Sully is the Captain Now
Reviewed by Mason Manuel
A great film is normally so because it is greater as a sum of its parts rather than relying on one novel idea. The same could be said of the famed incident dubbed “The Miracle on the Hudson.” For those unfamiliar, on January 15th, 2009, a commercial airliner lost both engines and was forced to make a controlled descent into the Hudson River. The captain of the plane, Chesley Sullenberger (A.K.A. Sully) masterfully landed in the extreme conditions and managed to do so without losing a single passenger. But none of that would have been possible had it not been for his capable co-pilot, the coast guard, multiple ferrymen, and brave passengers that helped follow and execute emergency procedures. Sully may focus on the titular captain but rather than become a melodramatic biopic the film works hard to give credit to all whom it is due and become something more.

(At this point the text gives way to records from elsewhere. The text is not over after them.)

According to ML-r²SCAN+rVV10 with HSE06 band edges, a hexagonal V2AlC(0001)/orthorhombic Ba2ZnSb2(010) stack (remark: this method failed a lab check) has an electron barrier of 0.08 eV.
According to ML-r²SCAN+rVV10, orthorhombic Cs5Y3Be3Sb2S13 in #63 has a mean electron effective mass of 0.86 electron masses.
At the ML-HSE level, monoclinic C2H8AsNO3 in #4 shows a predicted band gap of 5.52 eV.
At the ML-r²SCAN level, the tetragonal HgGaSbTe(100) surface in #76 shows an ionization potential of 4.92 eV.
According to ML-r²SCAN+U+rVV10, monoclinic SrMnSi2O6 in #15 has a predicted band gap of 3.66 eV.
At the ML-r²SCAN level, a (111)-oriented surface of tetragonal lanthanum palladium platinum germanide (La2PdPt3Ge4) in #115 shows a work function of 3.92 eV.
According to ML-r²SCAN+rVV10, tetragonal zinc cobalt copper antimonide (Zn2CoCuSb2) in #107 has a predicted band gap of 0.00 eV.
At the ML-HSE level, the (001) surface of SrSnSe3 in Pnma (from the bulk band edges) shows an ionization potential of 6.25 eV.
According to ML-DFT-LDA, La3Zn4Cu2Si6Ni3 in Cmcm has a formation energy of -0.58 eV per atom.
At the ML-r²SCAN level, monoclinic Y-Mg-Pd compound Y2Mg3Pd2 in #12 shows a bulk modulus of 65 GPa.
At the ML-r²SCAN+U level, FrFeMo2O8 in P-3 shows a hole mass of 8.2 m_e.
According to ML-DD-RSH-CAM, H(i) in cubic calcium gold antimonide (Ca2AuSb) in #225 (remark: further charges may be stable) has a transition level above valence band (+1/0) of 0.17 eV.
According to ML-r²SCAN, the tetragonal W-Tc compound W7Tc(100) surface in #123 has a surface energy of 3.38 J/m².
At the ML-HSE06 + spin-orbit coupling level, the AlGaAs (Al fraction 0.25)/In0.375Ga0.625As0.0625P0.9375 heterojunction (substrate: AlP0.75Sb0.25(001)) (remark: this method failed a lab check) shows an electron barrier from the first layer into the second of 0.01 eV.
At the ML-r²SCAN level, tetragonal La-Ag-Zn compound La4AgZn in #123 shows a formation energy of -0.20 eV per atom.
According to ML-r²SCAN, amorphous As68Y23Ti9 oxynitride with 9% N (remark: a learned potential made the glass) has a formation energy of -2.29 eV/atom.
At the ML-r²SCAN+rVV10 with HSE06 band edges level, Imm2 Cu2GeTe3(121) on Ia-3 La2O3(110) (remark: this method failed a lab check) shows an electron barrier of 2.44 eV.
According to ML-r²SCAN+rVV10, the rock salt-structured HfN(001)/Sn(100) interface (remark: this method failed a lab check) has a work of separation of 1.79 J/m².
According to ML-r²SCAN+rVV10, monoclinic LiMgAuAl2O5 in #11 has a hole mass of 0.84 m_e.
At the ML-r²SCAN, quasi-harmonic to first order level, orthorhombic molybdenum hafnium nitride (MoHf2N3) in #71 shows a mean linear thermal expansion at 300 K by r2SCAN of 6.1 10⁻⁶/K.
At the ML-r²SCAN level, YCa8Ir4 in I4/mmm shows a predicted band gap of 0.00 eV.
At the ML-r²SCAN+rVV10 level, LiZn2AlS4 in I-42m shows a predicted band gap of 3.51 eV.
At the ML-r²SCAN level, 45In2O3-21.7Al2O3-33.3SnO2 glass (mol%) (remark: a learned potential made the glass) shows a static dielectric constant of 14.1.
According to ML-r²SCAN+U, orthorhombic Sc3O4Br in #63 has a mean electron effective mass of 1.65 electron masses.
According to ML-r²SCAN with HSE06 band edges, V(As) in orthorhombic BeSiAsP in #24 (remark: further charges may be stable) has a transition level above valence band (0/-1) of 1.41 eV.
At the ML-r²SCAN+rVV10 with HSE06 band edges level, the orthorhombic MgTe2O5(110)/cubic BaS(100) interface shows a valence offset (film less substrate) of -0.27 eV.
At the ML-r²SCAN level, CdGaAsTe in R3m shows a mean lattice thermal conductivity with one isotope of each element at 300 K by the Boltzmann equation in r2SCAN of 6.7 W/(m K).
According to ML-r²SCAN+U+rVV10, K6Cr5IBr3Cl15 in R-3m has a predicted band gap of 0.00 eV.
At the ML-r²SCAN+rVV10 level, monoclinic C10H16N2O2 in #15 shows a mean electron effective mass of 4.3 electron masses.
At the ML-r²SCAN level, the orthorhombic Zn-Sm compound Zn2Sm(010) surface in #31 shows a surface energy of 1.21 J/m².
At the ML-r²SCAN level, RuOs on an amorphous HfO2 substrate (remark: a learned potential made the glass; this method failed a lab check) shows an effective work function of 4.40 eV.
At the ML-r²SCAN level, the (001) surface of SSiTe in Pbca shows an ionization potential of 5.71 eV.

Tom Hanks (Apollo 13, Cast Away) is right at home as the gruff and aging pilot who has seen more than forty years up in the sky. He plays a man that is steadfast and confident in his profession who is entirely bewildered by the media circus that follows him in the fallout of the incident. In another actor’s hands Sully’s demeanor and constant insisting that he is not a hero would come off as overindulgent modesty but Hanks makes it work perfectly. Also worth mentioning Aaron Eckhart (The Dark Knight, Olympus has Fallen) who, despite being the co-pilot, never finds himself in Sully’s shadow. He brings a more human side to the events that transpired in the cockpit and has great chemistry with his co-star. The always great Anna Gunn and Laura Linney round out a great cast that comes together perfectly as foils to Sully, one dissecting his testimony and questioning the validity of his statements while the other questions how Sully can be so objective in time that puts both his family and his career at risk. They provide more insight into the dynamic character that shows that a hero is just a normal human being doing the right thing at the right time.

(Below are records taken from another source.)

Approximate values from a learned model:

At the ML-DFT-r2SCAN level, glassy Fe–Ti–Pt (64 at.% Fe, 28 at.% Ti and 8 at.% Pt) (remark: a learned potential made the glass) shows a formation energy of -0.08 eV/atom.
At the ML-DFT-r2SCAN level, monoclinic Bi<sub>2</sub>Cs<sub>3</sub>Sb<sub>3</sub>O<sub>12</sub> in Cc shows an estimated band gap of 2.56 eV.
According to ML-r2SCAN+rVV10, HfTaGeBO<sub>x</sub> glass (Hf:Ta:Ge:B = 79:10:6:5) (remark: a learned potential made the glass) has a formation energy of -3.48 eV/atom.
At the ML-DFT-r2SCAN level, Ti4NbC4 in P21/c shows a plasma frequency of 3.28 eV.
At the ML-DFT-r2SCAN level, amorphous Ge13In18Mo12Se57 (remark: a learned potential made the glass) shows a static dielectric constant of 16.5.
According to ML-DFT-HSE06, a (116)-oriented surface of tetragonal Y<sub>2</sub>CaTeS<sub>3</sub> in I4/mmm (from the bulk band edges) has an ionization potential of 5.19 eV.
According to ML-DFT-r2SCAN, monoclinic Al<sub>22</sub>Zn<sub>7</sub>O<sub>40</sub> in C2 has an estimated band gap of 4.54 eV.
According to ML-DFT-r2SCAN, cubic ordered Hf<sub>0.875</sub>Zr<sub>0.125</sub>O<sub>2</sub> in Fm-3m has a bulk modulus of 246 GPa.
According to ML-DFT-r2SCAN, SrCa3Re3Os9S22 in R-3c has a mean electron effective mass of 5.3 electron masses.
According to ML-r2SCAN+rVV10, the CdF<sub>2</sub> (111)–Li (110) interface (remark: this method failed a lab check) has a work of separation of 1.87 J/m².
At the ML-DFT-r2SCAN level, a (114)-oriented surface of orthorhombic Rh<sub>4</sub>Sc<sub>3</sub>P<sub>4</sub> in Immm shows a work function of 4.18 eV.
According to ML-r2SCAN+rVV10, monoclinic In<sub>2</sub>Rb<sub>4</sub>Cs<sub>3</sub>I<sub>9</sub>Br<sub>4</sub> in P2<sub>1</sub>/c has a mean electron effective mass of 0.77 electron masses.
At the ML-DFT-r2SCAN level, monoclinic Hf<sub>3</sub>Ge<sub>2</sub>SiO<sub>12</sub> in C2/c shows a hole mass of 4.1 m_e.
At the ML-DFT-r2SCAN level, a-SiO<sub>2</sub>/(In,Sr)O<sub>x</sub>/a-HfO<sub>2</sub> (In:Sr = 50:50 in the interlayer) (remark: a learned potential made the glass; this method failed a lab check; the HfO2 is largely crystalline) shows a threshold shift of -0.776 V.
According to ML-DFT-r2SCAN, an amorphous SiO<sub>2</sub>–HfO<sub>2</sub> dielectric stack whose Ge–Y–O interlayer contains 3.6×10¹⁴ cations per square centimetre (50% Ge and 50% Y) (remark: a learned potential made the glass; this method failed a lab check; the HfO2 is largely crystalline) has a threshold shift of -0.190 V.
At the ML-r2SCAN+rVV10 level, a (11-20)-oriented surface of rhombohedral NaMo<sub>2</sub>As<sub>3</sub>O<sub>12</sub> in R-3c shows an ionization potential of 6.45 eV.
According to ML-PBEsol+U, Y2ZnIrO6 in Immm has a static dielectric constant of 21.4.
According to ML-r2SCAN with HSE06 band edges, the ScPd/H-terminated diamond (100) interface (remark: this method failed a lab check) has an electron barrier of 4.37 eV.
According to ML-DFT-r2SCAN, tetragonal ZnSiBi<sub>2</sub> in I-42d has a shear modulus of 25.6 GPa.
According to ML-r2SCAN with hybrid band edges, 1L-WS<sub>2</sub> covered by amorphous Lu<sub>0.5</sub>Sr<sub>0.5</sub>O<sub>0.91</sub>N<sub>0.23</sub> (remark: a learned potential made the glass; this method failed a lab check) has an electron barrier of 2.28 eV.
According to ML-DFT-r2SCAN, a (11-20)-oriented surface of rhombohedral Ag<sub>3</sub>YSe<sub>3</sub> in R-3 has an ionization potential of 5.46 eV.
According to ML-r2SCAN+rVV10, bct In (110)/cubic YB<sub>6</sub> (111) (remark: this method failed a lab check) has a work of separation of 0.97 J/m².
At the ML-DFT-HSE06 level, a Ge<sub>i</sub> center in monoclinic GeSiSe<sub>3</sub> in C2/m (remark: further charges may be stable) shows a transition level above valence band (+1/0) of 0.82 eV.
At the ML-r2SCAN with HSE06's shift level, Ta<sub>0.51</sub>Zr<sub>0.22</sub>Si<sub>0.21</sub>Ge<sub>0.06</sub>O<sub>x</sub> glass (remark: a learned potential made the glass; this method failed a lab check) shows an estimated Tauc gap of 4.94 eV.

Despite all of these great performances, Clint Eastwood is the real star of the show here. Though the film’s initial moments start slow, the build and payoff feel earned and resonate greatly. Though the film deals with the incident that occurred, the view is more focused on the fallout of the event more than the forced landing itself. Director Eastwood holds a mirror up to society and how much we love to build heroes up just so that we can viciously rip them down later. Though Captain Sully’s actions were admirable, the media and aviation committees waste no time in trying to find something wrong with his choices. Though Sully survived the Hudson landing in nearly below zero temperatures, his real danger comes from the spotlight cast upon him after the event. The initial slow story pacing is deliberate in showing the crash as the easy part only to speed up when Sully is thrown in front of committee after committee. Seeing his actions be dissected by inspections is hard to watch, especially when we are given a first person look into the crash. Eastwood masterfully cuts into the meat of heroism today and shows how skepticism constantly tries to overshadow good deeds.
Sully works great because its culmination of parts works together seamlessly. A proven cast meshed with a similarly proven director comes together to make a wonderful piece of storytelling based on one of the most extraordinary events to occur in recent memory. Easily being the best film for both Tom Hanks and Clint Eastwood in some time shows that these two old timers have plenty more to offer in the ways of fantastic films. RDR gives it a 9.3 out of 10.